The Brotherhood’s new strategy

Daily News Egypt
8 Min Read
Nervana Mahmoud
Nervana Mahmoud
Nervana Mahmoud

By Nervana Mahmoud

A month has passed since the forced ending of the pro-Morsi sit-ins in Cairo. The widespread security crackdown and the arrest of the Brotherhood’s most senior cadres have had a huge impact by paralyzing the main skeleton of the group and limiting their ability to function.

How has the Muslim Brotherhood coped with this? It is important to look at other aspects of the Brotherhood’s structure and mindset that opponents miss or ignore. These factors are crucial to understanding how the Brotherhood survives. Two aspects are especially worth highlighting.

First, many believe the widespread myth that Islamists in general, and the Brotherhood in particular, do not read about other ideologies and foreign books. This is untrue; many Islamists read the “Infidel’s” books, mainly to look for ideas that vindicate their ideology and tips that can be of help to their own goals. For example, many Islamists have read – at least translated summaries–of early Zionist literature, not to understand Zionism, but to learn from their success story.


Second, some wrongly assume that that the skeleton of the Muslim Brotherhood functions in a similar way to a human skeleton: with one central brain and many peripheral organs. This is mainly true in times of non-crisis, but the group has also implanted the mindset of their seniors into their junior cadres. This helps them to function independently if necessary. Therefore, it is futile to assume that the younger cadres will be reformists. In fact, they are nothing but an enhanced version of their senior leaders, equipped with innovative techniques, but running with the same old system.

Considering the above, it is easier to read the Islamists’ evolving new strategy. Currently, the Brotherhood and their allies are working on two fronts, domestic and international.

Domestically, they have decided to update their protest strategy. In addition to the new yellow and black “Rabaa” sign that is now printed on T-shirts and banners, and the deliberate vanishing of Morsi’s photos from the protest scene, the Islamists have decided to adopt some of football ultras’ tactics and slogans in order to add an Egyptian flavour to their protests with more cheerful music and animated cheers. They have also promoted more appealing slogans, particularly in impoverished areas like Hilwan, calling on local residents to stop paying water, gas, and electricity bills, knowing that this will resonate well among the public, particularly in the current, harsh economic conditions. Other measures of civil disobedience are also announced on some sites, including boycotting “pro-coup” businesses, local television programmes that supports the coup, withdrawing money from national banks, encouraging public servants to take annual leaves, calling on families not to boycott schools and for university students to protest at their own universities. In short, they encourage wide spread defiance of the interim government, enough to call for a national strike at a later date.

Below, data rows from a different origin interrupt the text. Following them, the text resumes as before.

Rb3InNb2O8 [P-3m1] was studied in ML-r2SCAN shifted to the HSE06 gap, where its real part of the refractive index at 589 nm with the electric field perpendicular to c equals 1.82.

UZr$_2$S$_6$ [P$\bar{3}$1m, no. 162] was studied in ML-r2SCAN+rVV10 shifted to the HSE06 gap, where its real part of the refractive index at 589 nm with the electric field perpendicular to c equals 3.24.

CaMn$_3$O$_6$ [R3, no. 146] was studied in ML-r2SCAN+U shifted to the HSE06 gap, where its real part of the refractive index at 589 nm with the electric field perpendicular to c equals 2.89.

FrCeFe$_3$AsSe$_2$O$_{14}$ [P$\bar{3}$, no. 147] was studied in ML-r2SCAN+U shifted to the HSE06 gap, where its real part of the refractive index at 589 nm with the electric field perpendicular to c equals 1.93.

LaTbIrO$_6$ [P3m1, no. 156] was studied in ML-r2SCAN+U shifted to the HSE06 gap, where its real part of the refractive index at 589 nm with the electric field perpendicular to c equals 2.96.

CuAu$_2$TaTe$_4$ [P$\bar{4}$2m, no. 111] was studied in ML-r2SCAN+rVV10 shifted to the HSE06 gap, where its real part of the refractive index at 589 nm with the electric field perpendicular to c equals 4.02.

Ra$_2$CuAmO$_6$ [I4/mmm, no. 139] was studied in ML-r2SCAN shifted to the HSE06 gap, where its real part of the refractive index at 589 nm with the electric field perpendicular to c equals 3.20.

NaKSbCl$_6$ [P$\bar{3}$1c, no. 163] was studied in ML-r2SCAN+rVV10 shifted to the HSE06 gap, where its real part of the refractive index at 589 nm with the electric field perpendicular to c equals 1.85.

Na2Gd2TeS3 [P3m1] was studied in ML-r2SCAN+rVV10 shifted to the HSE06 gap, where its real part of the refractive index at 589 nm with the electric field perpendicular to c equals 2.72.

Within ML-r2SCAN shifted to the HSE06 gap, Mg3SrBi2O9 [P-3m1] is found to have a real part of the refractive index at 589 nm with the electric field perpendicular to c of 2.22.

TiTa$_2$O$_6$ [P4$_2$/mnm, no. 136] was studied in ML-r2SCAN shifted to the HSE06 gap, where its real part of the refractive index at 589 nm with the electric field perpendicular to c equals 2.17.

Within ML-r2SCAN+U shifted to the HSE06 gap, SrSnRhO$_6$ [P312, no. 149] is found to have a real part of the refractive index at 589 nm with the electric field perpendicular to c of 2.62.

Sr$_4$As$_2$Te [I4$_1$/amd, no. 141] was studied in ML-r2SCAN+rVV10 shifted to the HSE06 gap, where its real part of the refractive index at 589 nm with the electric field perpendicular to c equals 2.97.

Within ML-r2SCAN shifted to the HSE06 gap, CsNaZrF6 [P-31c] is found to have a real part of the refractive index at 589 nm with the electric field perpendicular to c of 1.41.

BaSr23Ca8O32 [P4/mmm] was studied in ML-r2SCAN shifted to the HSE06 gap, where its real part of the refractive index at 589 nm with the electric field perpendicular to c equals 1.85.

Ag2ZnSiTe4 [I-42m] was studied in ML-r2SCAN+rVV10 shifted to the HSE06 gap, where its real part of the refractive index at 589 nm with the electric field perpendicular to c equals 3.18.

Within ML-r2SCAN+U shifted to the HSE06 gap, TiCrSbO6 [P42nm] is found to have a real part of the refractive index at 589 nm with the electric field perpendicular to c of 2.17.

Within ML-r2SCAN shifted to the HSE06 gap, BaSr$_2$SeO$_6$ [R$\bar{3}$, no. 148] is found to have a real part of the refractive index at 589 nm with the electric field perpendicular to c of 1.89.

RbKInF6 [P-31c] was studied in ML-r2SCAN+U shifted to the HSE06 gap, where its real part of the refractive index at 589 nm with the electric field perpendicular to c equals 1.42.

Within ML-r2SCAN shifted to the HSE06 gap, Ba$_2$Zn$_2$Sb$_2$Se [P6$_3$/mmc, no. 194] is found to have a real part of the refractive index at 589 nm with the electric field perpendicular to c of 4.31.

Rb$_2$KBi$_2$Br$_9$ [P321, no. 150] was studied in ML-r2SCAN+rVV10 shifted to the HSE06 gap, where its real part of the refractive index at 589 nm with the electric field perpendicular to c equals 2.17.

Within ML-r2SCAN+rVV10 shifted to the HSE06 gap, Tl$_2$GeAt$_2$Cl$_2$ [I4/mmm, no. 139] is found to have a real part of the refractive index at 589 nm with the electric field perpendicular to c of 3.19.

LiAg$_4$F$_5$ [I4/m, no. 87] was studied in ML-r2SCAN shifted to the HSE06 gap, where its real part of the refractive index at 589 nm with the electric field perpendicular to c equals 2.16.

Within ML-r2SCAN+U shifted to the HSE06 gap, InAlVF$_6$ [P312, no. 149] is found to have a real part of the refractive index at 589 nm with the electric field perpendicular to c of 1.59.

Within ML-r2SCAN+rVV10 shifted to the HSE06 gap, CsAg$_3$S$_2$ [P$\bar{3}$m1, no. 164] is found to have a real part of the refractive index at 589 nm with the electric field perpendicular to c of 2.46.

K2NaIrCl6 [I4/m] was studied in ML-r2SCAN+rVV10 shifted to the HSE06 gap, where its real part of the refractive index at 589 nm with the electric field perpendicular to c equals 1.82.

GaNi$_2$Bi$_2$W$_2$O$_{12}$ [R3m, no. 160] was studied in ML-r2SCAN+U shifted to the HSE06 gap, where its real part of the refractive index at 589 nm with the electric field perpendicular to c equals 2.56.

Sn$_{21}$O$_6$(OH)$_{14}$I$_{16}$ [R32, no. 155] was studied in ML-r2SCAN shifted to the HSE06 gap, where its real part of the refractive index at 589 nm with the electric field perpendicular to c equals 2.46.

Ho$_3$(SeS$_3$)$_4$F [P6$_3$mc, no. 186] was studied in ML-r2SCAN shifted to the HSE06 gap, where its real part of the refractive index at 589 nm with the electric field perpendicular to c equals 2.72.

Within ML-r2SCAN shifted to the HSE06 gap, potassium hexafluoropalladate(IV) [P4$_2$/mnm, no. 136] is found to have a real part of the refractive index at 589 nm with the electric field perpendicular to c of 1.59.

Hg$_3$SnS$_2$F$_6$ [P$\bar{3}$m1, no. 164] was studied in ML-r2SCAN shifted to the HSE06 gap, where its real part of the refractive index at 589 nm with the electric field perpendicular to c equals 1.98.

Rb$_4$MgCl$_6$ [R$\bar{3}$c, no. 167] was studied in ML-r2SCAN+rVV10 shifted to the HSE06 gap, where its real part of the refractive index at 589 nm with the electric field perpendicular to c equals 1.62.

# Machine-learning estimates for real and hypothetical materials (not first-principles results)

Calculations on amorphous scandium aluminum titanium oxide (Al/(Sc+Al+Ti) = 0.27, Ti/(Sc+Al+Ti) = 0.12) with ML-DFT-r2SCAN (remark: a learned potential made the glass) yield an energy of formation (E_form) of -3.36 eV/atom.
With ML-DFT-r2SCAN, we obtain for amorphous Sr50Si27Ta23 oxide (remark: a learned potential made the glass) an energy of formation (E_form) of -3.17 eV/atom.
With ML-r2SCAN+D3, we obtain for amorphous Si22Ga5S73 (remark: a learned potential made the glass) an energy of formation (E_form) of -0.47 eV/atom.
Calculations on amorphous Y45Al33La14Ge8 oxide with ML-DFT-r2SCAN (remark: a learned potential made the glass) yield an energy of formation (E_form) of -3.39 eV/atom.
Calculations on a-Se-Ge-Ga-Te (12 at.% Ge, 12 at.% Ga and 6 at.% Te, balance Se) with ML-r2SCAN+D3 (remark: a learned potential made the glass) yield an energy of formation (E_form) of -0.21 eV/atom.
With ML-DFT-r2SCAN, we obtain for a-SiTaMgON (31.77 at.% Si, 4.43 at.% Ta, 0.74 at.% Mg, 38.47 at.% O and 24.59 at.% N) (remark: a learned potential made the glass) an energy of formation (E_form) of -2.07 eV/atom.
Calculations on a-Se-Ge-Ga-As (23 at.% Ge, 9 at.% Ga and 7 at.% As, balance Se) with ML-r2SCAN+D3 (remark: a learned potential made the glass) yield an energy of formation (E_form) of -0.24 eV/atom.
Calculations on amorphous Ge10Si12Se78 with ML-r2SCAN+D3 (remark: a learned potential made the glass) yield an energy of formation (E_form) of -0.17 eV/atom.
With ML-r2SCAN+D3, we obtain for a-S-Si-Te (14 at.% Si and 9 at.% Te, balance S) (remark: a learned potential made the glass) an energy of formation (E_form) of -0.20 eV/atom.
With ML-r2SCAN+D3, we obtain for a-Se-Al (21 at.% Al, balance Se) (remark: a learned potential made the glass) an energy of formation (E_form) of -0.31 eV/atom.
With ML-DFT-r2SCAN, we obtain for a-SiYON (31.3 at.% Si, 5.5 at.% Y, 48 at.% O and 15.2 at.% N) (remark: a learned potential made the glass) an energy of formation (E_form) of -2.51 eV/atom.
With ML-DFT-r2SCAN, we obtain for amorphous magnesium silicon tantalum oxide (Si/(Mg+Si+Ta) = 0.39, Ta/(Mg+Si+Ta) = 0.19) (remark: a learned potential made the glass) an energy of formation (E_form) of -2.94 eV/atom.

Internationally, Islamists have learned from Zionists that ideology and finance are not enough; global lobbying is also crucial. Therefore, they have shifted their focus from old slogans that were used widely in the 80s and 90s, like “Islam is the solution,” to newer, more appealing ideas that resonate better with a Western audience, such as championing democracy, political freedom, and of course, being anti-coup, wrapped nicely in passionate, well-delivered presentations. This lobbying effort is delivered by attending various conferences and giving interviews to a wide range of TV and radio networks. For non-Egyptian Muslim audiences, they focus on mosques. Toward Islamist networks in Pakistan, Turkey, and Gulf states, they enlist various supportive scholars, including persons like Sheik Qaradawi, who publically called on Egyptian army cadres to revolt against army chief General Sisi on Friday.

In contrast, pro-coup support groups are doing their best to undermine the Brotherhoods’ efforts, at least at the domestic level. State TV has changed the banner from “War on terror” to the softer slogan “Crack down on terror,” with a strong focus on the ongoing militancy in Sinai, and linked this to the Brotherhood as a group. Other private channels have tried to cover the anti-coup demonstrations, and, of course, have highlighted how the protestors have attacked them and made their job impossible. The sole aim of this subtle change of policy is to deprive the Islamists of the victimhood narrative, and try to counter their appeal for the wider public, while the government continues with its hard-core crackdown tactics.

Both sides understand that a substantial section of the Egyptian public are “swing- citizens,” without clear loyalties or political affiliations, and may swing towards the military or the Brotherhood, depending on the evolving events. Winning those Egyptians is the ultimate task for both pro and the anti-coup groups. It is unfortunate that both sides are not willing to reflect on the ghastly events that have become typical in Egypt since the ousting of president Morsi. Instead, this intense lobbying is going on, rather than working to embark on serious reforms of thoughts and practice.

On one side, the interim government is focused on the mix of a security crackdown, nationalistic propaganda, and imposing a monopoly on religious preaching, but fails to reassure the wider pubic that it will kick-start a true, inclusive democratic process, or even reform the ailing economy. The government and its allies are also failing miserably in selling their message to a western audience, and were only saved by the current western distraction with the ongoing debate on Syria.

On the other side, the Islamists are only updating their tactics without a serious reflection on the past or a genuine desire to reform their ideology. Their new slogan of civil disobedience may sound attractive; however, it is highly unlikely that it will be seriously effective on the ground. It may be easy to boycott pro–government TV channels, but not public transport or national banks. Today, most services of Egypt’s underground metro have worked as usual. Egyptians are already fed-up with uncertainty, and the Islamists’ policy of deliberately creating instability will be off-putting to many.

Looking back again to not-so-distant events, the crackdown has forced the Brotherhood to adopt more long-term measures that may not yield immediate results, but will help the group to tread the waters of the turbulent sea of Egyptian politics. The hope is that their new tactics will help them rebuild a ship capable of surviving and sailing back to the shores of power.